Frum raises rhetorical question; Huckabee sticks with rhetorical talking points
Conservative David Frum recently posted a piece weighing the pros and cons of a Huckabee candidacy from a GOP perspective. Among his points, Frum presented this line:
FRUM: Is he socially out of touch with modern America? On gay rights the country is moving toward a new consensus."
Mike Huckabee: Answers and questions [The Week]
Well Huckster took great exception to many aspects of Frum's piece, including (but not limited to) the gay rights mention. So to make his defensive case, Huckabee shot off an email to Frum in which he offered this rebuttal:
HUCKABEE: As for same-sex marriage, it’s been on the ballot in 31 states, including CA and Maine (hardly right wing red states) and in EVERY state where people have decided, traditional marriage is upheld. It is most noteworthy that in both African American and Hispanic populations, the support for traditional views of marriage is significantly higher than in the white population.
Huckabee Hits Back at Frum [Frum Forum]
How's that for not answering the charge? The point that Frum raised is based on the obvious, undeniable evidence that America is headed in a more pro-LGBT direction. He didn't say that we are there yet. And he didn't say that even with movement, America is close to becoming a veritable pride parade. He simply stated the obvious, which is that the consensus is verifiably shifting in one decided way. And then he asked if Huckabee, who is probably the most homo-hostile of any remotely possible candidates for President (sorry, Alan Keyes), might be "out of touch with modern America" on this issue. Completely fair.
But Huckabee's response is to talk about what's happened in the past and to haul out the demographic breakdown of certain polls? Oh dear gods of anti-intellectualism, please someone buy the former governor a clue!
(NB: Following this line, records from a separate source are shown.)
DFT results

Q: What does PW91 give for a (100) film of PdSn (about 9 Å thick)?
A: The work function is 4.3 eV.

Q: What does GGA-PBEsol give for the (10-10) surface of ZrN (space group P63/mmc) (5.5 Å slab)?
A: The work function is 3.9 eV.
In experiments on ZrN (Fm-3m), the work function is 3.9 eV.

Q: What does WC give for the (0 1 0) surface of ZrWSi (space group Ima2) (12.5 Å slab)?
A: The work function is 3.5 eV.

Q: What does r2SCAN meta-GGA give for the (11-20) surface of Pd2AgSn2 (space group P3m1) (6.7 Å film)?
A: The work function is 4.5 eV.

Task: estimate the r2SCAN meta-GGA result for the (0 1 0) surface of CoAl6 (space group Immm) (3.8 Å slab).
Answer: work function 4.3 eV

Q: What does DFT-LDA give for the (1 0 0) surface of CoNiSi4 (space group C2/m) (12.3 Å slab)?
A: The work function is 5.0 eV.

Task: estimate the AM05 result for the (0 0 1) surface of α-Sr2VO4 (space group I4/mmm) (12.6 Å slab).
Answer: work function 1.2 eV

Task: estimate the r2SCAN+D3(BJ) result for a 2D sheet of TaS2 (space group R-3m) (4-layer stack).
Answer: work function 5.1 eV
When TaS2 (P63/mmc) is measured, the work function is 5.6 eV.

Yes, thirty one states have passed marriage bans. But the bigger story in terms of Frum's point is that the gap in between the two sides has drastically decreased in a very short period of time. In those first states that passed bans, the gay community was barely in contention. We weren't organized to fight back. Same-sex couples were not legally marrying, opening people's eyes about what this is really all about. We were playing defense against an uber-motivated and religiously-charged movement. So of course we lost hard! But in the successive years, we have seen tremendous victories amid the several setbacks. And the gaps in the polls, both on election day and throughout the year, have narrowed accordingly. That's the point that Huckabee must refute when addressing David Frum's "moving towards a new consensus" line!
And in terms of the demographic breakdown? Well this writer's first reaction: What an odd point to even mention, considering it did not *AT ALL* play into Frum's piece. But okay, fine. If the governor wants to go that divisive direction: Yes, African-American and Hispanic populations have typically lagged behind in terms of gay acceptance polling. But you know what else has lagged behind? Advocacy and outreach to these very same populations! We all know that views are shaped (and biases crushed) by exposure and experience and conversation. Any demographic breakdown that shows less support in these areas should show us in the organized community where, exactly, we need to focus our de-stigmatization rays. The demographic breakdown that should really concern Mister Huckabee is the one that reliably shows incredible distance between these same communities and the party with which he so proudly identifies.
Oh, and last thing: Most everyone can agree that children of gay couples are not akin to puppies. Again: Perhaps Gov. Huckabee should focus on his own CONS before he takes on either SENSE or US!